A pie chart shows how a total divides into parts. Each slice is sized by its value, coloured from your active theme, and labelled, so a reader sees the breakdown at a glance. You build the chart from a short list of label and value rows, with no spreadsheet required.
Adding one
Open the floating palette and switch to the Tools tab, then find the Data section.
Pick Pie. It drops onto the canvas with sample data so it looks finished straight away.
Editing the data
Right-click the chart to open its context menu and find the Data category. It edits inline, one row per slice, and each row has:
- A recolourable swatch to set that slice's colour.
- A label for the slice name.
- A value that sizes the slice.
You can add and remove rows, and the chart redraws live as you type. New slices default to variants of the active theme, so the chart reads as part of your diagram out of the box, but you can override any slice's colour with its swatch.
Two more categories tune the display. The Chart category has a Legend toggle, on by default, that shows or hides the label key beside the chart.

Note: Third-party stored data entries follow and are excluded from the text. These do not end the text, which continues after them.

DFT results

Calculations on NiRhPdAl (F-43m) with r²SCAN yield a states at the Fermi level of 0.59 per eV per atom.

With r²SCAN, we obtain for hexagonal palladium arsenide PdAs (P6₃/mmc) a states at the Fermi level of 0.43 per eV per atom.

DFT results

Calculations on the reaction O-H* + APTES → O-Si(OEt)2(C3H8N)* + EtOH (APTES = (3-aminopropyl)triethoxysilane) on OH-terminated amorphous HfO$_{2}$ (6.7 OH nm⁻²) (1.19 nm² cell, gas at 10 Pa) with transition-state theory on ωB97M-V//r2SCAN+rVV10 (remark: r2SCAN+rVV10 missed its lab check on sticking probabilities; one patch of a glass that a learned potential made; with estimated vibrations) yield a log10 of the net turnover frequency in s⁻¹ at 150 °C, neglecting competing reactions of -0.1, a log10 of the net turnover frequency in s⁻¹ at 250 °C, neglecting competing reactions of 2.1, a log10 of the net turnover frequency in s⁻¹ at 350 °C, neglecting competing reactions of 3.1 and a log10 of the net turnover frequency in s⁻¹ at 450 °C, neglecting competing reactions of 2.1.

With transition-state theory on r2SCAN+rVV10, we obtain for the reaction HfCp(NMe2)3 → C11H22HfN3* + H* (by C-H scission; HfCp(NMe2)3 = (cyclopentadienyl)tris(dimethylamido)hafnium) at a full inhibitor layer of aniline (bound by aniline → C6H6N* + ½ H2; 5.4 per nm²) on bare Cu(111) slab (1.48 nm² cell, gas at 10 Pa) (remark: not checked against measurements; a surface atom is drawn up, over an unknown barrier; from a constrained structure, not a true saddle; the final products' energy is unknown; with estimated vibrations) a log10 of the net turnover frequency in s⁻¹ at 150 °C, neglecting competing reactions of -33.9, a log10 of the net turnover frequency in s⁻¹ at 250 °C, neglecting competing reactions of -27.9 and a log10 of the net turnover frequency in s⁻¹ at 350 °C, neglecting competing reactions of -23.8.

Calculations on the reaction O-H* + Hf(NEtMe)4 → O-Hf(NEtMe)3* + HNEtMe (Hf(NEtMe)4 = tetrakis(ethylmethylamido)hafnium) at a full inhibitor layer of (dimethylamino)trimethylsilane (bound by SiMe3(NMe2) + H* → SiC3H9* + C2H7N; 2.8 per nm²), less one molecule per cell, on OH-terminated amorphous SiO$_{2}$ (4.1 OH nm⁻²) (1.45 nm² cell, gas at 10 Pa) with transition-state theory on ωB97M-V//r2SCAN+rVV10 (remark: not checked against measurements; from a constrained structure, not a true saddle; one patch of a glass that a learned potential made; the slab has a lower form; with estimated vibrations) yield a log10 of the net turnover frequency in s⁻¹ at 150 °C, neglecting competing reactions of -1.6, a log10 of the net turnover frequency in s⁻¹ at 250 °C, neglecting competing reactions of -2.8 and a log10 of the net turnover frequency in s⁻¹ at 350 °C, neglecting competing reactions of -3.6.

Calculations on the reaction N-H* + MoCl5 → N-MoCl4* + HCl at a full inhibitor layer of 1,2,4-triazole (bound by triazole + NH2* → C2H2N3* + NH3; 3.4 per nm²), less one molecule per cell, on amorphous Si3N4 with 4.3 NH2 and 4.3 NH per nm² (1.16 nm² cell, gas at 10 Pa) with transition-state theory on HSE06-D3(BJ)//r2SCAN+rVV10 (remark: not checked against measurements; an unconfirmed saddle; its edge-sharing tetrahedra may be unusually reactive; one patch of a glass that a learned potential made; the slab has a lower form; with estimated vibrations) yield a log10 of the net turnover frequency in s⁻¹ at 250 °C, neglecting competing reactions of -0.7, a log10 of the net turnover frequency in s⁻¹ at 400 °C, neglecting competing reactions of 0.8 and a log10 of the net turnover frequency in s⁻¹ at 550 °C, neglecting competing reactions of 0.5.

With transition-state theory on ωB97M-V//r2SCAN+rVV10, we obtain for the reaction O-[C3H9Si]* + HfCl4 → O-HfCl3* + [C3H9Si]Cl at a full inhibitor layer of (dimethylamino)trimethylsilane (bound by SiMe3(NMe2) + H* → SiC3H9* + C2H7N; 3.9 per nm²) on OH-terminated amorphous Ta$_{2}$O$_{5}$ (4.7 OH nm⁻²) (1.27 nm² cell, gas at 10 Pa) (remark: not checked against measurements; a higher saddle may lie on the way; one patch of a glass that a learned potential made; the slab has a lower form; with estimated vibrations) a log10 of the net turnover frequency in s⁻¹ at 150 °C, neglecting competing reactions of -24.8, a log10 of the net turnover frequency in s⁻¹ at 250 °C, neglecting competing reactions of -20.1 and a log10 of the net turnover frequency in s⁻¹ at 350 °C, neglecting competing reactions of -17.0.

With transition-state theory on optB88-vdW//r2SCAN+rVV10, we obtain for the reaction C6H11* + H2 → C6H12 + H* at a full inhibitor layer of 3-hexyne (bound by hexyne + H* → C6H11*; 3.0 per nm²) on hydroxylated m-ZrO$_{2}$($\bar{1}$11) surface (4.5 bridging OH/nm²) (1.33 nm² cell, gas at 10 Pa) (remark: r2SCAN+rVV10 missed its lab check on layers' densities and losses; the adsorbed and transition states count from slightly different forms of the surface; the reference surface relaxed to a lower form; with estimated vibrations) a log10 of the net turnover frequency in s⁻¹ at 150 °C, neglecting competing reactions of -30.5, a log10 of the net turnover frequency in s⁻¹ at 250 °C, neglecting competing reactions of -24.3, a log10 of the net turnover frequency in s⁻¹ at 350 °C, neglecting competing reactions of -20.1 and a log10 of the net turnover frequency in s⁻¹ at 450 °C, neglecting competing reactions of -17.0.

Calculations on the reaction [C5H4N]* + RuCp2 → C5H5* + [C5H4N]Ru(C5H5)* (RuCp2 = bis(cyclopentadienyl)ruthenium) at a full inhibitor layer of pyridine (bound by pyridine → C5H4N* + ½ H2; 4.5 per nm²) on bare TiN(100) (1.78 nm² cell, gas at 10 Pa) with transition-state theory on r2SCAN+rVV10 (remark: not checked against measurements; from a constrained structure, not a true saddle; the final products' energy is unknown; with estimated vibrations) yield a log10 of the net turnover frequency in s⁻¹ at 150 °C, neglecting competing reactions of -66.0, a log10 of the net turnover frequency in s⁻¹ at 250 °C, neglecting competing reactions of -53.3 and a log10 of the net turnover frequency in s⁻¹ at 350 °C, neglecting competing reactions of -44.7.

With transition-state theory on r2SCAN+rVV10, we obtain for the reaction NiCp2 → C10H9Ni* + H* (by C-H scission; NiCp2 = bis(cyclopentadienyl)nickel) on bare Ru(0001) (1.01 nm² cell, gas at 10 Pa) (remark: this method missed its lab check on sticking probabilities; assumes that the H is carried off; crowded by its periodic images; the adsorbed molecule has a nearly broken bond) a log10 of the net turnover frequency in s⁻¹ at 150 °C, neglecting competing reactions of 4.3, a log10 of the net turnover frequency in s⁻¹ at 250 °C, neglecting competing reactions of 4.2, a log10 of the net turnover frequency in s⁻¹ at 350 °C, neglecting competing reactions of 4.2 and a log10 of the net turnover frequency in s⁻¹ at 450 °C, neglecting competing reactions of 4.2.

Calculations on the reaction MoCl5 → MoCl4* + Cl* at a full inhibitor layer of acetylacetone (enol) (bound by Hacac → C5H7O2* + ½ H2; 2.7 per nm²) on bare W(110) slab (1.48 nm² cell, gas at 10 Pa) with transition-state theory on rev-vdW-DF2//r2SCAN+rVV10 (remark: not checked against measurements; an unconfirmed saddle; other bonds change too; the inhibitors move aside, over an unknown barrier; the product can fall back, so it assumes a further step that takes 1 s; with estimated vibrations) yield a log10 of the net turnover frequency in s⁻¹ at 250 °C, neglecting competing reactions of -2.5, a log10 of the net turnover frequency in s⁻¹ at 400 °C, neglecting competing reactions of -5.0 and a log10 of the net turnover frequency in s⁻¹ at 550 °C, neglecting competing reactions of -6.6.

With transition-state theory on ωB97M-V//r2SCAN+rVV10, we obtain for the reaction [C4H12NSi]* + Mo(cht)(CO)3 → [C4H12NSi]Mo(cht)(CO)2* + CO (Mo(cht)(CO)3 = tricarbonyl(cycloheptatriene)molybdenum) at a full inhibitor layer of bis(dimethylamino)dimethylsilane (bound by SiMe2(NMe2)2 + H* → SiC4H12N* + C2H7N; 1.8 per nm²) on amorphous Al2O3 with 7.2 OH per nm² (1.11 nm² cell, gas at 10 Pa) (remark: not checked against measurements; a spectator ligand has slipped on or left its metal; an unconfirmed saddle; one patch of a glass that a learned potential made; the slab has a lower form; with estimated vibrations) a log10 of the net turnover frequency in s⁻¹ at 150 °C, neglecting competing reactions of -13.0, a log10 of the net turnover frequency in s⁻¹ at 250 °C, neglecting competing reactions of -10.9 and a log10 of the net turnover frequency in s⁻¹ at 350 °C, neglecting competing reactions of -9.5.

Calculations on the reaction PhPO3H2 → C6H6O3P* + H* (by C-H scission; PhPO3H2 = phenylphosphonic acid) on bare Mo(110) slab (1.12 nm² cell, gas at 10 Pa) with transition-state theory on optB88-vdW//r2SCAN+rVV10 (remark: r2SCAN+rVV10 missed its lab check on sticking probabilities; assumes that the H is carried off; with estimated vibrations) yield a log10 of the net turnover frequency in s⁻¹ at 150 °C, neglecting competing reactions of 3.9, a log10 of the net turnover frequency in s⁻¹ at 250 °C, neglecting competing reactions of 4.3, a log10 of the net turnover frequency in s⁻¹ at 350 °C, neglecting competing reactions of 4.2 and a log10 of the net turnover frequency in s⁻¹ at 450 °C, neglecting competing reactions of 4.2.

Within DFT (PBEsol), ordered Zn0.25Cd0.75GeN2 [No. 1] is found to have an energy of mixing from ZnGeN2 and CdGeN2 in the Pna21 structure of 13.95 meV/atom.
Within vdW-DF-C09, ZnCdGe2N4 [Pc] (remark: doubtful: it includes the strain energy of another functional's geometry) is found to have an energy of mixing from ZnGeN2 and CdGeN2 in the Pna21 structure of 15.26 meV/atom.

Task: estimate the r2SCAN-D4//ωB97X-D3(BJ) result for the gas-phase dissociative electron attachment e⁻ + GeCl2(NMe2) → GeCl2 + NMe2⁻ (remark: not checked against measurements).
Answer: 0 K thermochemical threshold energy 0.86 eV

Task: estimate the LAK on r2SCAN geometries result for an O atom (bonded to 3 In at 2.05 to 2.08 Å) in a-InZnO (In:Zn = 5:1) (no defects, quench #1) (remark: such values missed their lab check; a learned potential made the glass).
Answer: NQCC C_Q for ¹⁷O 5.67 MHz

Q: What does ωB97M-V//PBE0-D3(BJ) give for the gas-phase reaction B(OtBu)3 → B(OtBu)2 + OtBu (remark: not checked against measurements)?
A: The bond dissociation enthalpy at 298 K is 562.9 kJ/mol, the reaction free energy at 298 K and 1 bar is 498 kJ/mol, the reaction free energy at 500 K and 1 bar is 451 kJ/mol and the reaction free energy at 700 K and 1 bar is 405 kJ/mol.

Task: estimate the LAK on r2SCAN geometries result for an O atom (bonded to 3 Ga; 3.08 Å from the defect) at interstitial H (charge +1; as a hydroxyl; nearest metals Ga at 2.5 Å, Ga at 2.6 Å, In at 2.7 Å, Ga at 2.7 Å and In at 2.9 Å) in a-InGaO (In:Ga = 1:2) (remark: such values missed their lab check; a learned potential made the glass; includes a lasting rearrangement of the glass).
Answer: NQCC C_Q for ¹⁷O 6.65 MHz

Q: What does r2SCAN+rVV10 give for polar orthorhombic (Pca21) Hf0.5Zr0.5O2 with Ce on 6.25% of the cation sites ((111) film at +3% biaxial strain, one quasi-random Hf15Zr15Ce2O64 cell, lowest unconstrained path found for polarization reversal in 32 formula units) (remark: not checked against measurements)?
A: The ferroelectric switching barrier is 8.1 meV per formula unit.

Task: estimate the scalar-relativistic ωB97M-V result for an isolated system of one neutral aluminum atom and one neutral ruthenium atom (zero of energy at infinitely separated atoms, lowest electronic state obtained) (remark: not checked against measurements).
Answer: E_int at R = 0.5 Å 1092.6 eV, E_int at R = 0.6 Å 618.5 eV, E_int at R = 0.7 Å 376.4 eV, E_int at R = 0.8 Å 237.0 eV, E_int at R = 0.9 Å 150.8 eV and E_int at R = 1 Å 94.83 eV

Task: estimate the GGA-PBEsol result for polar orthorhombic HfO2 (space group 29) with a cation-site Ce fraction of 6.25% ((111) film with εxx = εyy = -1% in the film plane, one Hf30Ce2O64 SQS supercell, all polar units switched together via the tetragonal phase) (remark: not checked against measurements).
Answer: ferroelectric switching barrier 67.4 meV per formula unit, energy of the switched state referenced to the as-built state, dopants staying on the same sites 5.6 meV per formula unit and Ps along c (ΔP/2) 53.7 μC/cm2

Task: estimate the r2SCAN+rVV10 result for the reaction Zr(NMe2)4 → C8H23N4Zr* + H* (by C-H scission, with the H going to the surface's N; Zr(NMe2)4 = tetrakis(dimethylamido)zirconium) on bare (100) face of TiN (1.16 nm² periodic slab model) (remark: this method missed its lab check on barriers).
Answer: activation energy from the adsorbed state 1.33 eV and transition-state energy referenced to the reactants at infinite separation -1.86 eV

Task: estimate the RPBE//rev-vdW-DF2 result for the reaction Mo((CH3)3CN)2(C2H5)Cl* → Mo((CH3)3CN)2Cl* + C2H5* on Mo(110) (remark: this method puts whole depositions too far uphill; a bond is so stretched that an adsorbate may be little more than its pieces).
Answer: reaction energy E_rxn, non-interacting separate adsorbates -0.30 eV

Q: What does B2GP-PLYP-D3(BJ)//ωB97X-D3(BJ) give for the gas-phase dissociative ionization e⁻ + AlH2(hmds) → AlH2 + hmds⁺ (rearranged) + 2 e⁻ (hmds: bis(trimethylsilyl)amido) (remark: not checked against measurements)?
A: The 0 K thermochemical threshold energy is 10.39 eV.

Task: estimate the ωB97M-V/SMD//B3LYP-D4 result for P–O bond cleavage in PO(OH)2-OSi(OH)3 (phosphosilicate glass model cluster) via acidic hydrolysis with aqueous H3O⁺ (associative attack at 1 molar etchant, with 3 more water molecules included explicitly) (remark: this method missed its lab check; the change with temperature is unreliable; probably too high, as the hydronium must stay beside the bond).
Answer: Gibbs energy of activation at 80 °C taken as the largest increase from the reactants or any preceding minimum 135.9 kJ/mol, log10 k (Eyring, per bond, k in s⁻¹, 80 °C, 1 M etchant) -7.2, Gibbs energy of activation at 160 °C taken as the largest increase from the reactants or any preceding minimum 154.1 kJ/mol and log10 k (Eyring, per bond, k in s⁻¹, 160 °C, 1 M etchant) -5.6

Task: estimate the harmonic transition-state theory on RPBE//rev-vdW-DF2 result for the elementary step CH3N* + * → CH2N* + H* on Ir(111).
Answer: lg(k_fwd/s⁻¹) at 200 °C 1.5, lg(k_fwd/s⁻¹) at 300 °C 3.5, lg(k_fwd/s⁻¹) at 400 °C 4.9 and log10 of the backward rate constant in site⁻¹ s⁻¹ at 300 °C and unit coverages 5.5

Q: What does HSE06 ΔSCF on r2SCAN+rVV10 geometries give for a C atom (in C2H6Al; bonded to 3 H and Al; C-Al 2.02 Å) of the adsorbed product of the step O-SiMe3* + Al2Me6 → O-Al2Me5* + SiMe4 (earlier: SiMe3(NMe2) binds at O-H and loses NMe2 as HNMe2) on hydroxylated α-Al2O3(0001) surface with 15.3 bridging OH groups per nm² (0.73 nm⁻² coverage) (remark: not checked against measurements; the product may have lower forms)?
A: The core-level C 1s binding-energy shift (relative to C bonded to 3 H and Al in gaseous Al2Me6) is -1.21 eV.

Q: What does DFT-LDA give for the tetragonal P42/nmc phase of ZrO2 with Sc on 6.25% of the cation sublattice, 1.56% of O sites vacant for charge compensation and a further 1.56% vacant without compensation (unstressed, disorder represented by a single Zr30Sc2O62 quasirandom cell) (remark: not checked against measurements)?
A: The average high-frequency dielectric constant ε∞ is 5.85.

Q: What does r2SCAN meta-GGA give for the asymmetric 64° grain boundary (7 -5 10)/(3 -1 22) in C11b WSi2 (remark: not checked against measurements; a lower structure may exist)?
A: The γGB is 2.43 J/m2.

Q: What does r2SCAN+rVV10//rev-vdW-DF2 give for *CH3C(CH)CH2 → *CH2C(CH)CH2 + *H on the Al/Rh-terminated RhAl(110) facet (remark: the same calculation in rev-vdW-DF2 missed its lab check)?
A: The barrier height from the adsorbed reactant to the transition state is 0.95 eV.

Task: estimate the RPBE result for B(i) migration in rock salt ZrN (Fm-3m) (path: the lowest for long-range travel) (remark: a rival form or path lies close; not checked against measurements).
Answer: lowest eigenvalue of the saddle-point elastic dipole tensor relative to the orientation-averaged ground state (positive for lattice expansion) -10.0 eV, intermediate principal component of the activation elastic dipole, saddle point minus orientation-averaged ground state (positive if it expands the crystal) -0.6 eV and maximum eigenvalue of the elastic dipole difference P_saddle − ⟨Pgs⟩, with ⟨ ⟩ the average over orientations (positive = expansive) 9.9 eV

Task: estimate the r2SCAN meta-GGA result for the point defect N(i) in HfZrO4 (Pc) (ordered phase of the alloy, minimum-energy defect configuration at each q) (remark: not checked against measurements).
Answer: relaxation volume in charge state 0 7.3 Å³

Q: What does r2SCAN meta-GGA give for an In atom (with a share of the trapped electrons; neighbours O at 2.11, 2.25, 2.34 and 2.50 Å; nearest metal In at 3.25 Å; 2.19 Å from the defect) at an O vacancy (charge 0; the missing O was bonded to 1 In, 1 Ga and 1 Zn; nearest metals Zn at 2.2 Å, In at 2.2 Å, Ga at 2.6 Å, Zn at 3.2 Å and Zn at 3.3 Å) in low-density a-InGaZnO4 (ρ = 5.53 g/cm³) (remark: such values missed their lab check, which had only other elements; a learned potential made the glass; it may ionize in a larger cell)?
A: The indium-115 quadrupolar coupling C_Q is -267 MHz and the η (EFG) is 0.37.

Q: What does harmonic transition-state theory on optB88-vdW//rev-vdW-DF2 give for the surface reaction Rh(CH2CHCH2)3_ads → Rh(CH2CHCH2)2(CH2CHCH)_ads + H_ads on Rh(111) with 5.7 × 10¹⁴ cm⁻² of preadsorbed NH (periodic surface cell of 1.57 square nanometres) (remark: the same calculation in rev-vdW-DF2 missed its lab check on clean surfaces' barriers; the barrier may be too low, as DFT didn't follow the whole path; DFT didn't follow the whole path; may be too fast, as any rise to the separated fragments isn't counted)?
A: The lg(k_fwd/s⁻¹) at 200 °C is 2.8, the lg(k_fwd/s⁻¹) at 300 °C is 4.4 and the lg(k_fwd/s⁻¹) at 400 °C is 5.6.

Task: estimate the r2SCAN with HSE06 band edges result for the point defect Ta(i) in t-HfO2 (under the most favourable growth conditions for the dopant, Δμ_Ta = 0 eV relative to the elemental phase) (remark: a lower state may be missing; an unsure finite-size correction; not checked against measurements).
Answer: E_f(q = +4, EF = E_VBM) -10.67 eV

Task: estimate the r2SCAN+rVV10 result for the reaction Ru(tmm)(CO)3 → Ru(tmm)(CO)2* + CO (Ru(tmm)(CO)3 = tricarbonyl(trimethylenemethane)ruthenium) at a full inhibitor layer of benzotriazole (bound by benzotriazole + NH2* → C6H4N3* + NH3; 3.4 per nm²), less one molecule per cell, on a-Si3N4 with an areal density of 4.3 per nm² for NH2 and 4.3 per nm² for NH (1.16 nm² periodic slab model) (remark: an unconfirmed saddle; one patch of a glass that a learned potential made; the slab has a lower form).
Answer: Bader atomic charge of the N atom taking part in the reaction, at the transition state -1.58 e, Bader atomic charge of the Ru atom taking part in the reaction, at the transition state 0.84 e and Bader atomic charge of the C atom taking part in the reaction, at the transition state 1.14 e

Q: What does r2SCAN meta-GGA give for an O vacancy (charge +1; the missing O was bonded to 1 In and 2 Ga; nearest metals Ga at 1.7 Å, In at 1.8 Å, Ga at 2.8 Å, Zn at 3.3 Å and Ga at 3.4 Å) in amorphous In-Ga-Zn oxide (In:Ga:Zn = 1:2:1) (remark: not checked against measurements; a learned potential made the glass; this form is never the stable one in HSE06)?
A: The standard deviation of the full EPR spectrum due to In, Ga and H hyperfine splittings is 235.7 mT, the standard deviation σ of the entire In, Ga and H hyperfine pattern in ESR after removing the nucleus with the largest contribution is 46.9 mT and the spin delocalization (participation ratio, fraction of the ~170-atom cell) is 0.050.

Q: What does rev-vdW-DF2 give for SiFN(CH3)2(ads) → N(CH3)2(ads) + SiF(ads) on hexagonal MoSi2(10-11) (Si termination) (remark: not checked against measurements)?
A: The reaction energy E_rxn, non-interacting separate adsorbates is 0.09 eV.

Task: estimate the LAK on r2SCAN geometries result for a Zn atom (bonded to 4 O at 1.90 to 1.98 Å) in amorphous In-Zn oxide (In:Zn = 1:5) (defect-free, quenched sample 1) (remark: such values missed their lab check; a learned potential made the glass).
Answer: C_Q(⁶⁷Zn) 17.3 MHz

Q: What does HSE06-D3(BJ)//r2SCAN+rVV10 give for the etch step (*Si)SiH2Cl → *SiCl + SiH2(g) (SiH2 leaving) on slab of Si(111) whose top-layer atoms are each capped with one H (lateral cell size: 1.15 nm²) (remark: r2SCAN+rVV10 missed its lab check on desorption)?
A: The energy change on reaction to the separated products is 3.01 eV.

Q: What does r2SCAN-D4//ωB97X-D3(BJ) give for the gas-phase ion-pair formation e⁻ + Ca(allyl) → Ca⁺ + allyl⁻ + e⁻ (remark: not checked against measurements)?
A: The 0 K thermochemical threshold energy is 7.30 eV.

Q: What does HSE06 ΔSCF on r2SCAN+rVV10 geometries give for a C atom (in a molecule with no bond to the surface; bonded to 2 F and C; one of 2 alike) of intact adsorbed hexafluorobutadiene on amorphous SiO2 with 4.1 OH per nm² (coverage 0.69 per nm²) (remark: not checked against measurements; one small patch, and a learned potential made the glass; the surface is metastable, as it has a lower form)?
A: The C 1s core-level shift (CLS) from the line of C with bonds to 2 F and to C in gas-phase C4F6 is -0.63 eV.

Task: estimate the LAK on r2SCAN geometries result for an O atom (neighbours Ga at 1.93 Å (which has 4 O), Zn at 1.98 Å (4 O), Zn at 2.12 Å (5 O), Ga at 2.18 Å (5 O); H at 2.29 Å; 2.29 Å from the defect) at interstitial H (charge 0; as H on metal; nearest metals Zn at 1.7 Å, Ga at 1.9 Å, Ga at 2.7 Å, Zn at 2.9 Å and Ga at 2.9 Å) in a-GaZnO (Ga:Zn = 1:2) (remark: a learned potential made the glass; the structure isn't a minimum in HSE06; this form is never the stable one in HSE06).
Answer: s-channel spin population in the atom's projector augmented-wave sphere 0.006 electrons and p-orbital spin population in the atom's PAW sphere 0.189 electrons

Q: What does PBEsol on r2SCAN geometries give for Ru on N's site in Ta2N (P-31m) (the lowest of the inequivalent sites) (remark: not checked against measurements)?
A: The solution energy of Ru relative to bulk Ru and N2 is 7.66 eV.

Task: estimate the optB88-vdW//rev-vdW-DF2 result for Ir(CH3NC(CH3)NCH2)(CO)2 adsorbed on IrAl(110) terminated by both Al and Ir atoms (remark: the same calculation in rev-vdW-DF2 missed its lab check).
Answer: formation energy relative to Ir(s), CH4(g), NH3(g), H2O(g) and H2(g) 6.31 eV

Q: What does LAK on r2SCAN geometries give for an O atom (of a hydroxyl; neighbours In at 2.15 Å (which has 6 O), In at 2.24 Å (5 O), In at 2.36 Å (6 O); H at 1.065 Å; 1.06 Å from the defect) at interstitial H (charge +1; as a hydroxyl; nearest metals In at 2.6 Å, In at 2.6 Å, In at 2.7 Å, In at 2.8 Å and In at 2.8 Å) in amorphous In-Zn oxide (In:Zn = 1:1) (remark: such values missed their lab check; a learned potential made the glass; includes a lasting rearrangement of the glass)?
A: The NQCC C_Q for ¹⁷O is 2.12 MHz and the η (EFG) is 0.61.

The Animation category carries chart-specific animations (None / Grow / Pop / Spin / Pulse) with a Speed row and a Repeat toggle; Grow and Pop play once as an entrance, while Spin and Pulse loop. Hovering a slice always shows a tooltip with its label and value, whether or not the legend is on.
Because slice colours default to your theme, changing the diagram's theme restyles the chart to match without any per-slice work.